Imagine we have a dataset of user search queries with corresponding ranked search results, and user clickthrough data (i.e., which of the returned URLs were clicked). Let's follow Dlib's machine learning flow chart to determine an algorithm to apply.

Full Dlib machine learning flow chart.

Let's start at the start and let the flow chart do our model selection for us. We aren't predicting a true/false label, or a categorical label in general, and we are predicting a continuous quantity (search result relevance), which we are trying to rank order. This leads us to svm_rank_trainer, as shown below.

Flow for learning to rank.

Dlib's flow chart lands us in the structured prediction group of machine learning algorithms, and we shall see that structure exists in the relative ordering of pairs.

Learning to rank is applying machine learning to order data, e.g., to order documents retrieved for a search query by relevance. As discussed in (Tie-Yan Liu,  2009), learning to rank algorithms can be categorized into three categories: pointwise, pairwise, and listwise.

In this tutorial, we will cover how to use scikit-learn to implement the pairwise transform, and use RankSVM to make predictions on a learning to rank problem.

A search engine's task is to return relevant documents (URLs) to a user based on the user's query, and learning to rank refers to using statistical methods to infer the best ranking of URLs for a given query.

Standard research datasets for the task of learning to rank include MSLR-WEB and LETOR.

These datasets consist of a set of query ids, numerical features, and ranking scores. There are various numerical features, such as the sum of query terms, called term frequency (TF), in the page title, URL, and body, the PageRank of the page, the number of child pages, etc. A complete set of feature descriptions can be found in the LETOR paper.

We will present a toy example for pedagogical purposes, under the understanding that the same concepts, libraries and algorithms can be reused on research and real world datasets as well.

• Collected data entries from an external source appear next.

O 4.779 4.712 23.809
Hf 9.41 4.838 23.851
O 2.796 1.332 23.96
O 1.23 9.173 23.999
O 6.244 10.808 23.99
O 7.281 8.281 24.095
Hf 10.4 10.769 24.081
O 5.28 2.115 24.289
O 2.099 3.784 24.346
O 9.902 8.815 24.338
O 10.68 3.285 24.376
O 7.572 3.357 24.54
O 4.457 7.885 24.484
O 2.025 6.649 24.561
O 9.102 0.97 24.7
O 7.888 5.676 24.81
Hf 7.134 1.293 24.987
O 0.482 1.016 25.06
O 10.596 6.132 25.075
O 3.811 10.345 25.078
Hf 5.981 9.292 25.327
Hf 3.938 3.398 25.398
Hf 8.709 7.446 25.483
Hf 2.777 8.364 25.499
Hf 0.975 4.889 25.734
Hf 2.227 0.372 25.954
Hf 10.087 2.134 26.28
Hf 7.434 4.422 26.388
O 2.877 4.764 26.53
O 7.828 9.039 26.503
O 6.313 11.192 26.502
O 3.54 1.735 26.618
O 7.874 2.183 26.748
O 5.441 3.853 26.725
O 9.487 4.262 26.674
O 0.674 3.173 26.781
O 1.908 9.717 26.783
O 7.315 6.456 26.948
O 10.199 11.388 26.898
O 1.044 6.573 27.036
O 3.542 7.248 27.022
O 10.002 7.99 27.038
O 5.151 9.063 27.132
N 1.464 0.818 27.918
Ta 2.644 5.864 28.253
Ta 8.709 8.984 28.345
Ta 6.067 10.609 28.355
N 9.929 2.344 28.576
N 7.474 4.286 28.594
Ta -0.023 7.33 28.565
Ta 4.392 8.067 28.692
Ta 10.665 0.337 28.775

A periodic cell (Hf57N65O125Ta65, net moment 1 μB), relaxed in r2SCAN:
312
Lattice="11.2093 0 0 0 11.2093 0 -0.2153 0.2225 28.7962" pbc="T T T"
Ta 10.795 0.092 -0.001
Ta 3.676 1.121 0.014
N 5.855 1.318 0.047
Ta 7.899 1.878 0.059
Ta 1.116 2.725 0.075
N 3.319 3.23 0.138
Ta 5.545 3.616 0.054
Ta 9.764 4.239 0.107
N 5.13 5.74 0.088
Ta 7.294 6.244 0.092
Ta 2.014 9.747 0.058
N 4.178 10.155 0.091
N 8.377 10.8 0.093
N 0.644 4.857 0.19
N 2.366 7.63 0.233
N 6.88 8.316 0.199
N 11.081 9.184 0.169
N 9.377 6.556 0.251
N 2.914 5.417 1.51
Ta 1.647 0.555 1.979
Ta 10.304 2.346 2.049
Ta 7.664 3.903 2.015
N 0.276 7.033 2.038
N 6.268 10.356 2.013
N 3.732 1.246 2.119
N 4.612 7.965 2.075
N 9.003 8.767 2.052
N 10.612 0.12 2.273
Ta 5.924 1.325 2.301
N 8.146 1.751 2.258
N 1.215 2.759 2.32
Ta 3.25 3.453 2.278
N 5.479 3.555 2.276
Ta 0.919 4.98 2.318
Ta 4.904 5.733 2.344
N 7.113 6.03 2.261
Ta 2.477 7.319 2.346
Ta 6.854 8.266 2.334
N 2.092 9.549 2.254
Ta 4.149 10.236 2.258
Ta 8.348 10.774 2.275
N 9.847 4.485 2.393
Ta 9.278 6.657 2.372
Ta 11.165 9.183 2.38
N 1.69 0.662 4.179
Ta 3.814 0.895 4.244
N 10.149 2.194 4.274
N 7.571 3.993 4.305
Ta 0.307 7.12 4.299
Ta 4.61 7.797 4.306
Ta 6.387 10.602 4.34
Ta 7.965 1.792 4.445
Ta 7.281 6.261 4.395
Ta 8.835 8.693 4.377
N 8.624 10.89 4.431
Ta 10.813 0.122 4.52
Ta 1.076 2.72 4.531
N 3.246 3.087 4.497
Ta 5.346 3.711 4.47
N 0.688 4.939 4.514
Ta 2.901 5.34 4.477
Ta 1.882 9.716 4.453
N 4.167 9.983 4.524
N 5.814 1.559 4.58
Ta 9.765 4.385 4.643
N 9.451 6.552 4.608
N 2.44 7.571 4.551
N 6.676 8.419 4.643
N 5.114 5.794 4.688
N 10.946 9.165 4.672
Ta 1.499 0.632 6.507
N 3.606 0.962 6.468
N 6.319 10.608 6.53
N 7.976 1.798 6.621
Ta 10.159 2.451 6.563
Ta 7.805 4.005 6.582
N 0.346 7.008 6.65
N 4.54 7.956 6.585
N 8.867 8.768 6.635
N 2.078 9.69 6.645
Ta 8.438 10.785 6.617
N 10.525 0.197 6.733
Ta 3.447 3.121 6.716
N 5.632 3.716 6.667
Ta 0.667 4.765 6.681
N 2.827 5.332 6.679
N 7.198 6.199 6.662
Ta 2.469 7.552 6.746
Ta 5.689 1.527 6.792
N 1.194 2.735 6.779
Ta 9.353 6.777 6.814
Ta 6.634 8.368 6.879
Ta 11.098 9.182 6.921
Ta 4.254 10.123 6.858
N 9.82 4.621 6.981
Ta 4.994 5.79 6.978
N 1.611 0.593 8.69
N 10.233 2.355 8.678
Ta 3.812 0.93 8.801
Ta 8.15 2.117 8.764
N 3.116 3.069 8.83
N 7.696 4.13 8.779
N 0.732 4.936 8.807
Ta 6.368 10.387 8.799
N 8.475 10.905 8.756
Ta 5.255 3.683 8.892
Ta 7.337 6.208 8.908
Ta 0.25 7.213 8.935
N 2.449 7.441 8.872
Ta 4.589 7.819 8.913
Ta 1.838 9.644 8.911
Ta 10.611 11.263 8.869
N 6.003 1.492 8.954
Ta 2.904 5.242 8.978
N 9.37 6.711 8.973
N 4.077 9.944 9.032
N 6.986 8.358 9.072
N 10.808 9.221 9.199
N 5.085 5.76 9.271
Ta 0.998 2.539 9.448
Ta 9.895 4.476 9.358
Ta 8.833 8.959 9.912
O 11.105 0.888 10.591
O 8.007 2.218 10.78
O 11.073 3.524 10.822
O 6.17 10.575 10.781
O 4.043 0.79 10.904
O 5.156 3.449 10.893
O 2.754 5.028 10.925
O 7.176 5.872 10.906
O 2.112 9.633 10.937
O 0.641 7.097 10.996
O 4.643 7.859 11.047
O 1.924 2.226 11.126
O 9.707 5.317 11.126
Hf 6.062 1.381 11.229
O 9.057 10.341 11.23
Hf 4.183 9.89 11.513
Hf 5.265 5.917 11.556
O 8.545 8.013 11.568
Hf 0.669 5.219 11.957
Hf 3.446 3.052 12.272
Hf 0.752 0.905 12.396
Hf 8.58 6.193 12.545
Hf 1.241 8.478 12.495
Hf 8.767 2.544 12.657
O 0.16 10.217 12.761
O 7.455 1.057 12.882
O 5.133 2.113 13.016
Hf 9.298 9.552 13.021
O 7.794 4.27 13.053
O 4.372 4.847 13.065
O 6.478 6.651 13.109
O 5.212 10.514 13.107
O 1.865 4.045 13.205
O 10.397 7.863 13.225
O 3.055 9.125 13.242
O 2.484 1.318 13.393
O 10.52 1.856 13.355
O 1.607 6.567 13.364
O 10.508 5.304 13.51
Hf 5.899 0.691 14.191
O 7.65 9.034 14.224
Hf 2.975 5.233 14.545
O 4.194 7.011 14.673
O 9.488 10.791 14.671
O 8.525 2.621 14.786
O 8.51 6.233 14.845
Hf 6.218 7.624 14.82
Hf 11.034 6.729 14.886
O 1.132 8.547 14.904
Hf 7.417 4.338 15.09
O 3.345 3.237 15.155
O 0.607 0.527 15.332
Hf 3.205 8.632 15.308
Hf 2.492 1.274 15.406
O 4.417 0.738 15.616
Hf 9.95 1.47 15.629
O 5.095 9.292 15.706
O 7.006 0.171 15.823
O 1.542 6.055 15.862
O 9.941 8.334 15.853
O 6.163 3.112 16.092
O 6.262 5.918 16.067
Hf 8.285 9.801 16.11
Hf 0.268 9.856 16.162
O 11.04 2.995 16.36
O 2.471 10.345 16.495
O 7.23 8.101 16.637
O 3.71 5.184 16.792
O 8.395 4.415 16.917
Hf 8.579 6.588 16.917
Hf 4.304 3.274 17.004
O 10.515 5.877 16.975
Hf 5.398 10.809 17.105
O 9.84 10.809 17.093
O 3.39 7.695 17.236
O 2.618 2.1 17.268
O 8.946 1.842 17.558
Hf 10.285 4.001 17.826
Hf 2.017 6.26 17.845
Hf 5.176 6.447 17.848
O 5.356 1.601 17.917
O 0.726 8.973 17.929
O 7.111 10.189 17.974
Hf 7.208 2.741 18.085
O 0.804 0.595 18.183
O 9.281 7.992 18.272
O 5.686 4.351 18.465
O 1.271 4.434 18.665
O 7.338 6.382 18.687
Hf 2.198 10.352 18.704
O 4.364 10.589 18.857
Hf 10.124 0.431 18.984
Hf 1.683 2.349 19.041
O 10.839 2.485 19.194
O 3.667 5.977 19.183
O 5.498 8.1 19.151
Hf 7.517 8.594 19.2
O 3.645 3.093 19.274
O 8.435 3.748 19.376
O 0.856 6.907 19.514
Hf 10.705 8.461 19.624
O 6.854 1.492 19.788
O 9.097 10.022 19.765
Hf 4.708 1.33 19.898
O 2.648 0.827 20.032
O 0.452 10.273 20.073
O 10.273 5.035 20.216
O 2.686 9.08 20.206
Hf 4.525 4.555 20.366
Hf 8.152 5.479 20.416
O 9.3 1.255 20.715
O 8.638 7.453 20.684
Hf 4.653 9.13 20.797
Hf 10.045 3.081 21.013
Hf 1.109 5.457 20.97
O 6.933 9.372 21.117
Hf 7.568 0.279 21.32
O 0.942 3.114 21.333
O 6.316 5.025 21.273
O 5.277 11.248 21.399
O 4.948 2.768 21.462
O 3.04 4.999 21.637
O 4.648 7.448 21.801
O 10.846 8.515 21.78
Hf 1.483 9.693 21.886
O 8.517 4.125 22.087
O 1.819 7.201 22.111
O 3.417 9.991 22.416
Hf 8.545 8.546 22.467
O 0.533 0.209 22.616
O 8.932 10.538 22.633
O 7.209 1.645 22.693
O 0.071 5.321 22.668
Hf 6.33 3.509 22.833
Hf 3.636 6.425 23.121
O 9.295 6.771 23.083
Hf 4.406 0.277 23.348
Hf 0.998 2.353 23.353
Hf 0.204 7.323 23.489
O 4.797 4.72 23.832
Hf 9.437 4.803 23.797
O 2.759 1.334 23.91
O 1.244 9.172 23.996
O 6.216 10.798 23.988
Hf 10.417 10.79 24.04
O 7.319 8.268 24.077
O 5.275 2.114 24.306
O 2.101 3.793 24.313
O 9.922 8.819 24.319
O 7.592 3.342 24.535
O 4.462 7.94 24.497
O 10.764 3.409 24.568
O 2.038 6.672 24.573
O 9.112 0.969 24.726
O 7.936 5.657 24.796
O 0.485 1.053 25.038
Hf 7.137 1.28 24.981
O 3.754 10.409 25.048
O 10.602 6.14 25.057
Hf 3.94 3.446 25.349
Hf 6.021 9.272 25.307
Hf 8.749 7.43 25.457
Hf 2.775 8.405 25.486
Hf 0.949 4.852 25.713
Hf 2.273 0.404 25.841
Hf 10.081 2.169 26.292
Hf 7.431 4.422 26.369
O 2.869 4.755 26.52
O 7.851 9.022 26.498
O 6.328 11.171 26.494
O 3.461 1.748 26.641
O 5.429 3.85 26.719
O 9.47 4.288 26.746
O 7.868 2.19 26.75
O 0.682 3.152 26.844
O 1.895 9.817 26.776
O 10.263 0.215 26.913
O 7.302 6.454 26.928
O 1.021 6.531 27.042
O 3.507 7.266 27.013
O 10.01 7.972 27.038
O 5.145 9.061 27.103
Ta 2.638 5.862 28.239
Ta 8.713 8.962 28.344
Ta 6.057 10.565 28.343
N 1.411 0.878 28.41
N 9.888 2.347 28.599
N 7.414 4.289 28.584
Ta -0.034 7.291 28.565
Ta 4.38 8.071 28.679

The scikit-learn version of the full learning to rank code is available here, and a Jupyter notebook can be created from rank_sklearn.py using py2nb.

Learning to Rank with scikit-learn

We begin our learning to rank tutorial with a toy example, by generating data from two different partitions, corresponding to different queries. The two partitions are offset from each other, and within each partition data points are normally distributed about their class centers, which are evenly spaced in one direction.

    # Create a dataset where target relevance scores consist of measurements
    # Y = {0, 1, 2}, and input data are 30 samples with two features each.
    #
    # Queries are generated from two normal distributions X1 and X2 of
    # different means and covariances.

    # Data from each of the two partitions follow vectors parallel to unit
    # vector w, which is at angle theta to horizontal, with added noise.
    theta = np.deg2rad(60)
    w = np.array([np.sin(theta), np.cos(theta)])

    # The input data, in X, consist of two partitions of 3*K/2 points each.
    # Each input datum has two features.
    #
    # Each partition has three clusters of K/2 data points, one for each Y
    # label, where each cluster is normally distributed with mean proportional
    # to the cluster number along vector w.
    K = 20
    X = np.random.randn(K, 2)
    y = [0] * K
    for i in range(1, 3):
        X = np.concatenate((X, np.random.randn(K, 2) + i*4*w))
        y = np.concatenate((y, [i] * K))

    # Slightly displace data corresponding to our second partition, which is
    # all the even indices of X.
    part0_offset = np.array([-3, -7])
    X[::2] += part0_offset

The generated data are below. The colours, white, light blue, and dark blue, represent the classes of the data, i.e., the ranking. Note that while within each partition data are linearly separable by rank, the combined data are not.

Toy data with w vector.

Let's try to naively fit a single vector to the data via ridge regression, in order to demonstrate the need for query structure in our predictive modeling of search rankings. We will see that ridge regression tries to fit both queries at the same time, and therefore produces a poor fit.

Exercise: Use scikit-learn to fit a ridge regression model to the data, and plot the result.

Hint!

Write your solution in the skeleton function definition below.

def fit_rr(X_train, y_train, idx):
    """Fit dataset (X_train, y_train) using ridge regression, i.e., fit a
    linear model with L2 weight regularization.

    Args:
        X_train: [N, 2] array of input features.
        y_train: N length vector of labels in {0, 1, 2}, indicating each
            datapoint's ordinal relevance score.
        idx: N length array of boolean values, where True means that this
            example belongs to query (block) 0, and False means query 1.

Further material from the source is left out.